- #1
thecourtholio
- 19
- 1
Homework Statement
Find the interaction energy ( ##\epsilon_0 \int \vec{E_1}\cdot\vec{E_2}d\tau##) for two point charges, ##q_1## and ##q_2##, a distance ##a## apart. [Hint: put ##q_1## at the origin and ##q_2## on the z axis; use spherical coordinates, and do the ##r## integral first.]
Homework Equations
Interaction Energy is given by: $$ \epsilon_0 \int \vec{E_1}\cdot\vec{E_2}d\tau$$
where ##d\tau## is the volume element, which in spherical coordinates is ##rsin\theta dr d\theta d\phi##
The Attempt at a Solution
So I know that $$\vec{E_1} = \frac{q_1}{4\pi\epsilon_0 r_1^2}\hat{r_1}$$ and $$\vec{E_2} = \frac{q_2}{4\pi\epsilon_0 r_2^2}\hat{r_2}$$
So the dot product then is $$\vec{E_1}\cdot\vec{E_2} = \frac{1}{(4\pi\epsilon_0)^2} \frac{q_1}{r_1^2}\frac{q_2}{r_2^2}\hat{r_1}\cdot\hat{r_2}$$
But since ##\hat{r}=\frac{\vec{r}}{|r|}##, this can be written as $$\vec{E_1}\cdot\vec{E_2} = \frac{1}{(4\pi\epsilon_0)^2} \frac{q_1}{r_1^3}\frac{q_2}{r_2^3}\vec{r_1}\cdot\vec{r_2}$$
But I also know that the dot product can be expressed as ##\vec{E_1}\cdot\vec{E_2}=|E_1||E_2|cos\alpha## where ##\alpha## is the angle between them.
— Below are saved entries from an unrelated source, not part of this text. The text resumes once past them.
| compound | symmetry | method | interband ε_2 at 3 eV |
|---|---|---|---|
| Pd3PtAg | #12 | ML-DFT-r2SCAN | 10.2 |
| Mg2NbPb4 | #139 | ML-DFT-r2SCAN | 18.0 |
| Sc3Mg4Ti | #71 | ML-DFT-r2SCAN | 9.0 |
| Hf8Mg3Zr12MnN24 | P3 | ML-DFT-r2SCAN | 4.73 |
| TiNbHf | P63mc | ML-DFT-r2SCAN | 16.8 |
| Mo2Co3Pd3 | #47 | ML-DFT-r2SCAN | 23.5 |
| Zn6Cu16S3O17 | #115 | ML-DFT-r2SCAN | 2.36 |
| TmRu2Ni2 | #139 | ML-DFT-r2SCAN | 19.0 |
| PdAu3Zn2 | #12 | ML-DFT-r2SCAN | 8.4 |
| YbLaAg | #65 | ML-DFT-r2SCAN | 6.63 |
| Sr2Sn3Ga | #25 | ML-DFT-r2SCAN | 13.4 |
| Ni4ZnCu | #123 | ML-r2SCAN+rVV10 | 9.7 |
| BaSr3Ca2Ge4 | P-6m2 | ML-DFT-r2SCAN | 11.4 |
| Zn2Hg | #194 | ML-DFT-r2SCAN | 10.5 |
| Sn3Ru3Ga | #63 | ML-DFT-r2SCAN | 11.2 |
| BaOs2(PO4)3 | #6 | ML-r2SCAN+U | 0.753 |
| Y3Pd2Zn7 | #166 | ML-DFT-r2SCAN | 7.9 |
| Ti2Co4PdRh | P3m1 | ML-DFT-r2SCAN | 23.9 |
| La9Y3In6Sn2 | #156 | ML-DFT-r2SCAN | 10.6 |
| Hf8Cr3Pt4W | #123 | ML-DFT-r2SCAN | 16.0 |
| Ba3Nb2MoO9 | #164 | ML-r2SCAN+U | 0.88 |
| Ba2Mg3Ga4Al | #115 | ML-DFT-r2SCAN | 15.2 |
| ZrSbB | #164 | ML-DFT-r2SCAN | 15.0 |
| Dy2Pt2Pb | #127 | ML-DFT-r2SCAN | 14.7 |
Learned estimates of DFT results for possibly hypothetical materials (not simulated directly)

[ML-r2SCAN meta-GGA] O₈Pa₃Pu(211) in Pm3̄m: electron work function = 2.76 eV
{"formula": "Ge–Sb–Te–Se glass (28 at.% Ge, 9 at.% Sb, 32 at.% Te and 31 at.% Se)", "xc": "ML-r2SCAN+rVV10", "remark": "a learned potential made the glass", "bond length (mean) [Å]": 2.581}
{"formula": "Fe–Y–B glass (72 at.% Fe, 6 at.% Y and 22 at.% B)", "xc": "ML-r²SCAN", "remark": "a learned potential made the glass", "bond length (mean) [Å]": 2.520}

amorphous Hf33C32Mg20Zr15 oxide | ML-r²SCAN (remark: a learned potential made the glass) | static dielectric constant 13.5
According to ML-DFT-r2SCAN, CaGe2O5 (Cmce) has a static permittivity of 14.1. At the ML-DFT-r2SCAN level, GaTa₂Mn (P4/mmm) shows a shear modulus of 88 GPa. At the ML model of a dielectric-dependent hybrid + SOC level, CaZr0.5Ge0.5O3/NaNbO3 on KTaO3(001) (remark: this method failed a lab check) shows a hole barrier from the first layer into the second of -0.53 eV. According to ML-DFT-r2SCAN, Cu₄Se₅S (Pmmn) has an energy of formation of -0.11 eV/atom. At the ML-DFT-r2SCAN level, a-Si–Mg–O–N (23.6 at.% Si, 15.8 at.% Mg, 55.8 at.% O and 4.8 at.% N) (remark: a learned potential made the glass) shows a predicted gap with tail states of 3.76 eV. According to ML-DFT-r2SCAN, Ra₃CoSn₂N₄ (Pm) has a predicted band gap of 0.00 eV. According to ML-r2SCAN with HSE06 band edges, La on V's site in Sr2V2O7 (C2/m) (in the growth that favours it most) (remark: further charges may be stable) has a formation energy with Fermi level in mid gap of 4.08 eV. At the ML-DFT-HSE06 level, a-GeSbTeSe (atomic ratio Ge:Sb:Te:Se = 33:12:25:30) (remark: a learned potential made the glass) shows a predicted gap without tail states of 1.51 eV. At the ML-r2SCAN+rVV10 with HSE06 band edges level, orthorhombic SrCaSn(100) on top of cubic CdTe(111)B shows a valence offset (film less substrate) of 1.03 eV. According to ML-HSE06 on a learned potential's paths, Si migration by the interstitial mechanism in Sr2ThSi4O12 (P4/nbm) (charge: 2, path: the easiest) has a migration barrier of 1.48 eV. According to ML-r2SCAN+U, Cu₃MgV₄O₁₄ (P1) has a mean electron mass of 8.9 m_e. According to ML-DFT-HSE06, NaZnGaF6 (P-31c) has a predicted band gap of 7.44 eV.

1. amorphous Zr91Ta9 oxide: ML-r2SCAN+rVV10 (remark: a learned potential made the glass) per-atom formation energy -3.61 eV/atom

Estimates, from a fitted model

# ML-estimated band-gap energy [electronvolts]; ML-estimated polycrystalline bulk modulus [GPa]; ML-estimated formation enthalpy [eV/atom]; ML-estimated melting temperature [K]
barium lutetium silver selenide BaLuAgSe3 (Cmcm, #63) | 2.13 50 -1.70 1539
NaLi0.85Au0.15As2S4 (P1) | 1.89 23 -0.64 692
RbCl0.75F0.25 | 8.28 19 -2.36 954
chromium lanthanum copper sulfide CrLaCuS3 | 1.18 77 -1.36 1451
RbSbS2O8 | 4.62 23 -1.67 779
PbZr0.69Ti0.31O3 (P4mm) | 3.66 100 -2.63 1508
zirconium titanium sulfide Zr0.9Ti0.1S3 | 1.81 45 -1.56 1486
CdS12Te4W3 | 1.35 26 -0.36 889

Estimates, from a fitted model

# ML-estimated band gap [eV]; ML-estimated bulk modulus [gigapascals]; ML-estimated Debye temperature [kelvin]; ML-estimated thermal conductivity [W m⁻¹ K⁻¹]; ML-estimated shear modulus μ [GPa]
Rb2In3AgSe2.4O3.6, 1.70 44.7 210 1.17 21
Zn0.1Be0.9Se, 3.90 84 410 17.5 48
AgPC (Pnma), 2.43 37.4 240 3.92 20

So then ##\vec{E_1}\cdot\vec{E_2}## can also be written as $$\vec{E_1}\cdot\vec{E_2} = \frac{1}{(4\pi\epsilon_0)^2} \frac{q_1}{r_1^2}\frac{q_2}{r_2^2}cos\alpha$$
So now, I'm not sure which version would be better to use because I don't know how to relate ##\alpha## to ##\theta## in the last version and for the first two versions, I'm not really sure how to define the position vectors because if ##q_1## is at the origin and ##q_2## is on the z axis then ##\vec{r_1}\cdot\vec{r_2}=0## and then the whole thing would just be 0 right? And when I go to integrate over ##r##, which ##r## is used in the volume element since there is ##r_1## and ##r_2##? I feel like there is some geometry that I am missing. And is the integration just the usual ##0\leq r \leq \infty##, ##0\leq\theta\leq \pi##, ##0\leq\phi\leq 2\pi##? Any help would be awesome!